Most of the Palestinians were immigrants as there was extensive immigration from the Arab world. Why are these people not referred to as stealing the land or their jobs or whatever? Even when Jewish immigration was massively restricted, Arab immigration was allowed. It seems its only Jews the Arabs didn't like.

Was that census before or after the vast majority of Palestine was chopped off and made into transjordan? When the state of Israel was created, every single place the Israelis got was majority Jews.

Jews didn't take any land, they bought it all legally. The PLO was formed in 1965, and Israel wasn't occupying anything. Its goal was to liberate Palestine by liquidating the Zionist presence (killing the Jews).

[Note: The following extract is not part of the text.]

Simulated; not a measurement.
{"formula": "RbPbVBr6", "space_group": "C2", "property": "relaxed structure and formation energy", "method": {"name": "r²SCAN+U+rVV10 (U = 1 eV on V)", "program": "dft", "known_error": "On oxides and halides with a U in our tests, it missed measured formation enthalpies by 0.03 eV per atom and volumes by 2% on average. Its competing phases and elements may have used any of our builds. Put on one zero, their energies agreed within 0.13 meV per atom in nine of ten, but about one magnetic run in fifty ended in another state."}, "notes": ["A learned potential took the relaxation's first steps, and DFT finished it. No distortion of lower symmetry was looked for, except any that an order of spins or orbitals brings, so the crystal may be unstable against one.", "The values with spin–orbit coupling rest on a further run, with no atom moved and the spins started along c. All the others leave it out. In our tests on four compounds of Pb, formation energies lay 0.12 eV per atom below measured enthalpies on average without the coupling, and 0.03 below with it.", "The hull is built from a list of measured and predicted phases of these elements, in the same method. Most of those were relaxed by a learned potential and then loosely by DFT, which in a few left the potential's cell as it was.", "The energies of the metals with a U, and of O₂, F₂ and Cl₂, each have a shift that is fitted to measured formation enthalpies.", "A label such as Br1 counts that element's sites, in the structure's order.", "The crystal's structure is within 0.1 Å of space group P312.", "The formation energy is relative to bcc Rb, fcc Pb, V's fitted energy and solid Br₂.", "Our list of phases has no other structure of this formula, so none was compared.", "In our tests on five chlorides and bromides, the gap in r²SCAN with a U was up to 1.5 eV too narrow.", "r²SCAN+U+rVV10 can choose the wrong magnetic order, or give one to a crystal that really has none.", "With a U, an order of the d orbitals can distort a crystal far more than it really does."], "caution": "Some of these results are doubtful; see the notes after them.", "values": {"formation_energy_eV_per_atom": -1.222, "energy_above_hull_meV_per_atom": 65, "band_gap_eV": 1.1, "gap_is_direct": true, "least_direct_gap_eV": 1.1, "density_g_per_cm3": 4.21, "volume_Å3_per_atom": 36.1, "magnetic_order": "ferromagnetic", "kind_of_order_is_decided_in_this_method": false, "net_moment_μB_per_formula_unit": 2.0, "formation_energy_with_spin_orbit_eV_per_atom": -1.189, "band_gap_with_spin_orbit_eV": 1.07, "dimensions_of_bonding": 3, "is_polar": false, "nearest_neighbours_Å": {"V–Br": 2.56, "Pb–Br": 3.0, "Rb–Br": 3.36}, "neighbours": {"Rb": "6 Br at 3.36 Å [RbBr₆ octahedron, angles 84 to 98°]", "Pb": "6 Br (2 at 3.00 and 4 at 3.01 Å) [PbBr₆ octahedron, angles 74 to 97°]", "V": "6 Br (4 at 2.56 and 2 at 2.57 Å) [VBr₆ octahedron, angles 88 to 95°]", "Br1": "1 V at 2.57 Å, 1 Pb at 3.00 Å (V–Br–Pb 99°) and 1 Rb at 3.36 Å", "Br2": "1 V at 2.56 Å, 1 Pb at 3.01 Å and 1 Rb at 3.36 Å", "Br3": "1 V at 2.56 Å, 1 Pb at 3.01 Å and 1 Rb at 3.36 Å"}, "lowest_mixture_of_other_formulas": [{"formula": "RbPb2Br5", "space_group": "I4/mcm", "share_of_atoms": 0.444, "formation_energy_eV_per_atom": -1.324, "structure_is_from": "the Materials Project"}, {"formula": "VBr3", "space_group": "P-1", "share_of_atoms": 0.296, "formation_energy_eV_per_atom": -1.048, "structure_is_by_analogy": true}, {"formula": "Rb3V2Br9", "space_group": "P6_3/mmc", "share_of_atoms": 0.259, "formation_energy_eV_per_atom": -1.499, "structure_is_from": "the Materials Project"}], "energy_above_that_mixture_meV_per_atom": 65}, "structure": {"cell": {"a": 7.3, "b": 12.741, "c": 6.986, "beta": 90.02}, "sites": [["Rb", "2a", 0, 0, 0], ["Pb", "2b", 0, 0.6653, 0.5], ["V", "2b", 0, 0.333, 0.5], ["Br", "4c", 0.1288, 0.477, 0.7192], ["Br", "4c", 0.1489, 0.1955, 0.7178], ["Br", "4c", 0.2178, 0.8273, 0.7168]], "relaxed_in": "r²SCAN+U+rVV10 (U = 1 eV on V)", "before_relaxation": {"source": "a calculated one from the Alexandria database", "space_group": "P312", "cell": {"a": 7.401, "c": 7.385}, "sites": [["Rb", "1a", 0, 0, 0], ["Pb", "1d", "1/3", "2/3", 0.5], ["V", "1f", "2/3", "1/3", 0.5], ["Br", "6l", 0.3919, 0.0472, 0.7048]]}}, "notes_on_the_results": {"notes": ["Another state ties with parallel spins, which are shown by convention.", "The crystal's relaxation began in space group P312 with 9 atoms in the primitive cell, and didn't keep that symmetry.", "Through its 6 Br, Pb shares edges with 3 V. Through its 6 Br, V shares edges with 3 Pb. That count leaves out Rb.", "The magnetic order is undecided, since the lowest states are too close to rank with confidence.", "The gap depends on the order: in r²SCAN+U+rVV10 and on the same k-points, another state, with opposed spins and no net moment, has a gap that is 0.07 eV wider.", "Occupations of the d shells' natural orbitals, out of 1 for each spin, with U = 1 eV on V: V, majority 0.99 × 2, 0.31, 0.30, 0.15 and minority 0.23 × 2, 0.08, 0.06 × 2.", "The electrons with a U may settle in several states, and this is the lowest that a search found in this cell. The orbitals with a U have less symmetry than the starting structure, and the atoms were free to follow.", "The band gap is direct, at a point near k = (0.19, 0, 0.49). Both edges of the gap belong to the majority spin. The conduction bands are as low at Γ, to within 0.01 eV. Here k is in the reciprocal axes of the conventional cell."]}, "run_times": {"relaxation_and_ground_state": ["The learned potential PET-OMat, first guess at the structure, which DFT may not use (9 atoms): 7 s on 4 vCPUs (AMD EPYC).", "r²SCAN+U+rVV10 single point, 12 runs (9 atoms): from 23 s (16 k-points, spin-polarised, light settings) to 85 s (36 k-points, spin-polarised) on 4 vCPUs (Intel Xeon), summing to 8.3 min.", "r²SCAN+U+rVV10 single point, 7 runs (spin-polarised, light settings): from 11 s (18 atoms, 18 k-points) to 31 s (36 atoms, 12 k-points) on 16 vCPUs (Intel Xeon), summing to 2.4 min.", "r²SCAN+U+rVV10 search for the lowest filling of the orbitals, 3 runs (9 atoms, spin-polarised, light settings): from 54 s to 4.9 min (both of those: 8 k-points) on 4 vCPUs (Intel Xeon), summing to 9.2 min.", "r²SCAN+U+rVV10 relaxation, 6 runs (spin-polarised): from 23 s (9 atoms, 32 k-points, 3 steps) to 39 s (18 atoms, 60 k-points, 2 steps) on 16 vCPUs (Intel Xeon), summing to 3.1 min.", "r²SCAN+U+rVV10 single point with band energies, 5 runs (9 atoms, spin-polarised): from 11 s (3×3×3 k-mesh, bands at 17 k-points) to 37 s (120 k-points, bands at 33 k-points) on 16 vCPUs (Intel Xeon), summing to 2.2 min.", "r²SCAN+U+rVV10+SOC single point with band energies (9 atoms, 3×3×3 k-mesh, bands at 17 k-points): 18 s on 16 vCPUs (Intel Xeon).", "Together these used 3.3 vCPU-hours."]}}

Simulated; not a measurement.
{"formula": "K3B6O10Br", "space_group": "R3m", "property": "point defect", "of": {"defect": "Br vacancy"}, "method": {"name": "r²SCAN supercell at one k-point, searched from several starting structures in PBEsol, corrected for its size, and set against HSE06's band edges", "program": "VASP 6.6.1, with our DFT code for the band edges and the permittivity, and pydefect 0.10.1 for the correction", "known_error": "Seven anion vacancies' levels were 0.6 eV from measured ones on average; formation energies were 0.5 eV off for Schottky and Frenkel pairs, nearly all in halides, and a like calculation of neutral oxygen vacancies was 0.8 eV off."}, "notes": ["Charges from +1 to −1 were calculated, in a supercell of 80 atoms whose images lie 10.1 Å apart. There, at one mean-value k-point, away from Γ, VASP relaxed six defect structures with PBEsol, and then, with r²SCAN, the best at each charge that the defect held. A relaxation stops, often at its first step in the second functional, once it is predicted to gain under 4 meV more in the first or 8 meV in the second, and that gain is counted. One that runs out of steps may have up to 50 meV left. The size correction (after Kumagai and Oba) uses a static permittivity of 4.9 to 5.1 by axis.", "The remaining notes are on the crystal's structure and ground state.", "The gap in r²SCAN is typically 20 to 30% too narrow, by our tests."], "caution": "Some of these results are doubtful; see the notes after them.", "values": {"host_band_gap_eV": 6.65, "stable_charges": [1, 0, -1], "transition_levels": [{"charges": "+1/0", "above_valence_band_eV": 4.62, "below_conduction_band_eV": 2.04}, {"charges": "0/-1", "above_valence_band_eV": 6.29, "below_conduction_band_eV": 0.37}], "formation_energy_with_fermi_level_at_valence_band_top_eV": {"+1": -3.06, "0": 1.56, "-1": 7.84}, "formation_energy_with_fermi_level_in_mid_gap_eV": 0.27, "growth_for_these_energies": {"favours_the_defect": "most", "chemical_potentials_from_elements_at_0_K_eV": {"Br": -2.88}, "in_equilibrium_with": ["solid KBr from the Materials Project", "solid K₂B₄O₇ from the Materials Project", "solid B₆O from the Materials Project"]}, "opposite_growth": {"chemical_potentials_from_elements_at_0_K_eV": {"Br": -1.08}, "in_equilibrium_with": ["Br₂ gas at 1000 K and 1 bar"], "adds_to_formation_energy_eV": 1.8}, "unpaired_electrons": {"+1": 0, "0": 1, "-1": 0}, "capture_of_a_carrier": {"charge_before": 0, "captures": "hole", "zero_phonon_line_eV": 4.61, "relaxation_energy_eV": 0.64, "mean_phonon_energy_meV": 52, "huang_rhys_factor": 12.3, "classical_barrier_to_nonradiative_capture_eV": 6.13, "emission_peak_if_radiative_eV": 3.97, "emission_width_at_300_K_eV": 0.49}}, "structure": {"cell": {"a": 10.114, "c": 8.859}, "sites": [["K", "9b", 0.1527, 0.8473, 0], ["B", "9b", 0.1501, 0.8499, 0.5538], ["B", "9b", 0.2461, 0.7539, 0.3359], ["O", "3a", 0, 0, 0.6624], ["O", "9b", 0.2222, 0.7778, 0.4928], ["O", "18c", 0.1002, 0.4328, 0.2572], ["Br", "3a", 0, 0, 0.2205]], "relaxed_in": "r²SCAN", "starting_structure": "a measured one from the Crystallography Open Database"}, "ground_state": {"method": "r²SCAN", "program": "our DFT code", "energy_above_hull_meV_per_atom": 0, "magnetic_order": "none"}, "notes_on_the_results": {"notes": ["Aligned by the mean electrostatic potential, HSE06's valence-band top lies 0.49 eV below r²SCAN's, and its conduction-band bottom 0.23 eV above r²SCAN's, whose gap is 5.93 eV with the supercell's settings. Unless it is said below, a deep level stays put while those edges move, so its depth changes by that edge's shift.", "At a charge of +1, its 6 nearest K (at first 3.32 Å away) move about 0.2 Å outwards, its 10 nearest O (at first 3.91 to 4.00 Å away) move by under 0.05 Å on average, and its 3 nearest B (at first 3.95 Å away) move by under 0.05 Å on average. At a charge of 0, with one unpaired electron and 80% of the atoms' spin on six K, its 6 nearest K (at first 3.32 Å away) move by under 0.05 Å on average, its 10 nearest O (at first 3.91 to 4.00 Å away) move by under 0.05 Å on average, and its 3 nearest B (at first 3.95 Å away) move by under 0.05 Å on average. At a charge of −1, its 6 nearest K (at first 3.32 Å away) move about 0.1 Å inwards, its 10 nearest O (at first 3.91 to 4.00 Å away) move by under 0.05 Å on average, and its 3 nearest B (at first 3.95 Å away) move by under 0.05 Å on average.", "At a charge of 0 the defect can capture a hole from the valence-band top, which frees 4.61 eV. The atoms then move, by 4.0 amu^½ Å in mass-weighted distance, and give 0.64 eV to phonons, so the emission peaks at 3.97 eV. Of that relaxation, 0.36 eV is the correction for the cell's size, mostly for the ions' polarisation beyond it. The motion and its forces are only those within the cell. By the forces that set off that motion, the phonons' mean energy is 52 meV, and so the Huang–Rhys factor is 12. That makes the band 0.43 eV wide at half its height in the cold, and 0.49 eV at 300 K. The two states' parabolas cross 6.1 eV up, which is the classical barrier to capture without light. Any error in HSE06's gap passes into these energies. Stiff modes rule the phonons' mean energy, so the Huang–Rhys factor is a lower bound. The hole is taken from its band's edge, though by this method it first traps itself in this crystal, by 0.72 eV, which would lower the zero-phonon line by as much. In our tests in GaN, this method's emission peaks were 0.15 to 0.9 eV too low.", "Br₂ and O₂ are taken as no richer than at 1000 K and 1 bar, and all else is at 0 K. With the Fermi level less than 3.06 eV above the valence-band top its energy is below zero, so it would form until it had pushed the Fermi level back.", "By this method, the last electron at a charge of −1 is bound hardly more deeply, if at all, than one that traps itself in the perfect crystal, which gains 0.92 eV with its self-interaction avoided. So it may belong or pass to the host, and that charge may not be stable. HSE06 often makes so wide a gap too narrow, by a few tenths of an eV or, in the widest, by over 2 eV, so levels may lie further from one edge or both than is given, and one just inside the true gap may be missed. The edges' error also passes into the formation energies of charged states, and of those with a shallow or localised carrier."]}, "run_times": {"this_property": ["Our DFT code, r²SCAN single point (20 atoms, 54 k-points): 11 s on 4 vCPUs (AMD EPYC).", "Our DFT code, HSE06 single point (20 atoms, 3×3×3 k-mesh): 18 s on 16 vCPUs (Intel Xeon).", "Our DFT code, r²SCAN single point with band energies (20 atoms, 100 k-points, bands at 4 k-points): 15 s on 4 vCPUs (Intel Xeon).", "Our DFT code, r²SCAN DFPT Γ-point phonons, permittivity and Born charges with their ground state (20 atoms, 54 k-points, further k-points of its own for the field's response): 35 s on 16 vCPUs (AMD EPYC).", "pydefect, finite-size charge corrections, 7 runs: 2 to 4 s each on 4 vCPUs (AMD EPYC), summing to 18 s.", "Its runs, timed or not, include those on the perfect crystal, and any on an element, but not those behind its hull of competing phases."]}}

The goal of the Palestinian terrorists is and always has been genocide of the Jews. All throughout the Oslo period Arafat and his chums openly said (in Arabic only) that it was a trojan horse and they were in jihad against Israel, would kill the Jews, etc.

har


Reply

13.04.2004 22:20

To your comment about Oslo accords and Arafat's comments - Wikipedia encyclopedia makes it clear what actually happened -

"In letters exchanged between Arafat and Rabin in conjunction with the 1993 Oslo Accords, Arafat agreed that those clauses would be removed. On 26 April, 1996, the Palestine National Council voted to nullify or amend all such clauses, and called for a new text to be produced. A letter from Arafat to US President Clinton in 1998 listed the clauses concerned, and a meeting of the Palestine Central Committee approved that list. A public meeting of PLO, PNC and PCC members also confirmed the letter in Clinton's presence."

As for population, although I rarely criticise Marx's words, in fact many have stated that in 1880, Arab Palestinians constituted about 95% of the total population (450,000). A few Zionist immigrants had already started arriving in this area before 1897 (when the World Zionist Org. was set up). By 1903 there were some 25,000 of them, mostly from Eastern Europe. They lived alongside about half a million Arab residents.

"Jews didn't take any land, they bought it all legally"

When Britian withdrew from Palestine in 1947-48, Jewish forces seized areas alloted to the Jewish state but also conquered substantial territories allocated for the Palestinian one. I neednt go into the land grab of the 1967 war. This isn't buying legally...

"The goal of the Palestinian terrorists is and always has been genocide of the Jews."

Wasn't it the goal of Zionists to remove all Palestinians from the regions it wanted?

Matt


..

14.04.2004 10:37

The Zionists always made peace offers and since around the time of WW1 were increasingly concerned about getting peaceful relations with the Palestinians/Arabs. After 1967 Israel offered the whole lot back in return for peace. In return for a false peace with Egypt, Israel gave back territory larger than Israel itself. The PA did not follow its proper procedure when it claimed to remove those clauses, so they are still in effect. In Arabic they still talk about jihad against Israel and their schoolbooks show all of Palestine (including Israel) belonging to them.